His childhood friend played by Scott Mescudi (aka Kid Cudi) returns, seemingly the only one able to truly peel back the insurmountable layers of his pain. Mond and his Borderline Films crew of Sean Durkin and Antonio Campos (who produce here) are no strangers to portraying cold, disturbed individuals, but Abbott’s James White is their most fully-realized character yet. His violent outbursts at both strangers and friends are juxtaposed with an unforeseen, compounding tenderness towards caring for his mother (Cynthia Nixon, in an achingly traumatic performance).

While lesser, perhaps more commercial films might shy away from the actual process of decay and loss, Mond displays no fear in vividly walking us through the bleak events in James White’s journey. Some of his moments of unabashed anger may come across as overwrought and pre-calculated, but Mond’s raw, unflinching approach goes to great lengths to provide a tangible reason for our lead’s internal struggle.

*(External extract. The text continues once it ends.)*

First-principles data

The (150) surface of Mo3N2 (Immm) was studied in r2SCAN+rVV10, where its work function equals 3.94 eV.
A (211) slab of cubic Sc₄Ir₇Ge₆ (Im3̄m) was studied in r²SCAN, where its work function equals 4.25 eV.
Calculated properties

Within DFT-r2SCAN, a (100)-oriented surface of barium calcium copper oxide BaCaCuO₃ [C2/m] (t_film = 6.2 Å) (remark: doubtful) is found to have an E_vac − E_F of 1.85 eV. Within DFT-r2SCAN, Ba₄Zn₄P₂BiSbO₂ [P1] is found to have a mean interatomic distance between bismuth and its 3 nearest neighbouring atoms of 2.776 Å.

Abbott also shows formidable range in not only the darkness, but giving us some spare humor as he clearly envisions himself being in a better state than he’s actually in. A trip to Mexico lands him a girlfriend, but not the career advancement he amusingly lays out before he goes. When a promising job opportunity does arrive (thanks to a family friend, played by Ron Livingston), a disheveled James White botches the chance. As an audience, we can see the outcome a mile away, but one can’t help but root for White, a notable accomplishment considering the dark edges surrounding the character.

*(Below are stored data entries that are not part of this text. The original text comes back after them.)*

Compound; Space group; Case; measured; Functional; Remark; Calculated band gap [eV]
PbLaScO4; I4mm; -; -; BLYP; -; 2.18
CdZn2Se3; P3m1; under uniaxial strain of +1.5% in the [11-20] direction, other dimensions fixed; -; DFT (r2SCAN); -; 1.28
WMoO6; P21/m; +2.25% biaxial strain in (001), no Poisson relaxation; -; rev-vdW-DF2; -; 1.49
RuOS; Pmn21; -; -; DFT-PBE; -; 1.18
PtSTe; -; nanosheet; -; hybrid DFT (HSE06); -; 0.00
Cd4Zn2S3Se3; P3m1; under +3% shear between [11-20] and [0001]; -; HSE06@PBE; -; 1.61
HfSnS4; P-3m1; biaxially strained by +1.2% in the (0001) plane; -; GW (G0W0 from PBE); -; 1.84
baddeleyite TiO2; -; -; TiO2 (anatase, I41/amd): band gap 3.25 eV; hybrid DFT (HSE06); -; 3.71
Tl2Y2S3O; Pm; -; -; HSE06@PBE; -; 1.90
Ca2Cr2O5; Pbam; biaxially strained by +1% in the (001) plane; -; hybrid DFT (HSE06); not the ground state; 1.73
NaLaZr2O6; Pmma; Pmma site ordering, fraction of unlike pairs = 33%; -; LAK; -; 4.35
wurtzite ZnTe; -; -; ZnTe (P63mc): band gap 2.3 eV (nanostructure, micro-photoluminescence of single nanowires at room temperature); PBE0@PBE; -; 2.92
GaP; -; -; band gap 2.26 eV (zinc blende, indirect); DFT-PBEsol; -; 1.46
MnCo3; Pm-3m; -; -; RPBE; doubtful; 0.00
Tl2AlGaSe2Te2; -; nanosheet; -; DFT-PBEsol; -; 0.79
MgO; -; under an applied pressure of 3 GPa; MgO (rock-salt, Fm-3m) at ambient pressure: band gap 7.8 eV (approximate); PBE0@PBE; -; 7.50
Ta2HfN3; P-6m2; -; -; LDA (VWN); -; 0.00
Sn2Ge2Se3Te; Pm; -; -; GW (G0W0 from PBE); -; 0.81
wurtzite MgTe; P63mc; initial space group Cmc21; band gap 3.49 eV (β, wurtzite, direct); GW (G0W0 from LDA); -; 3.58
InTe; P63/mmc; constrained to the InSe lattice; unstrained InTe (tetragonal TlSe-type, I4/mcm): band gap 0.4 eV (77 K, scanning tunnelling spectroscopy); LDA (VWN); -; 0.00
Sn3Si5; P-43m; -; -; HSE03; -; 0.88
W2NbCrN4; P3m1; -; -; r²SCAN+SOC; -; 0.00
W2MoReS8; P3m1; -; -; rev-vdW-DF2; -; 0.00
WC-type NbN; P-6m2; at 9 GPa; NbN (δ, cubic, Fm-3m) at ambient pressure: band gap 0 eV (a metal, no gap); DFT (r2SCAN); -; 0.00
GeSb2Te4; -; nanosheet, in-plane strain: +3%, biaxial; -; HSE06@PBE; -; 0.48
K3Li3Bi2; P-6m2; -; -; HSE06+D4; -; 0.62
CaMg2Sb2; P-3m1; +0.5% [11-20] uniaxial strain; -; HSE06@PBE; -; 1.39
Ta3Nb3Ge2; R32; +1.5% [0001] uniaxial strain; -; DFT-PBEsol; -; 0.00
ZnSnO2; P4mm; -; -; r²SCAN+rVV10; -; 1.65
K2TaNbO6; P4mm; under uniaxial strain of +1.5% in the [100] direction, other dimensions fixed; unstrained KTa0.5Nb0.5O3 (alloy): band gap 3.6 eV; HSE06@PBE; -; 3.43
In2AlBN4; Pm; -; -; SCAN; -; 1.00
FeTeS; Pmn21; under +4.5% shear between [001] and [100]; -; GW (G0W0 from PBE); -; 0.69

Visually, Mond and cinematography Mátyás Erdély (Miss Bala) don’t employ the precise control found in the films of Campos and Durkin, as they are more interested in letting Abbott guide their movement — a perceptive decision, considering the authority of his performance. Capturing a large emotional spectrum in a small scale, James White may be an uncomfortable, brutal sit for many, though when dealing with this material, Mond’s uncompromising vision does a necessary service. One will never wish to go through precisely what White does, but losing one’s parents is inevitable, and the film is a searingly authentic portrait of the process.

James White premiered at Sundance Film Festival and opens on November 13th.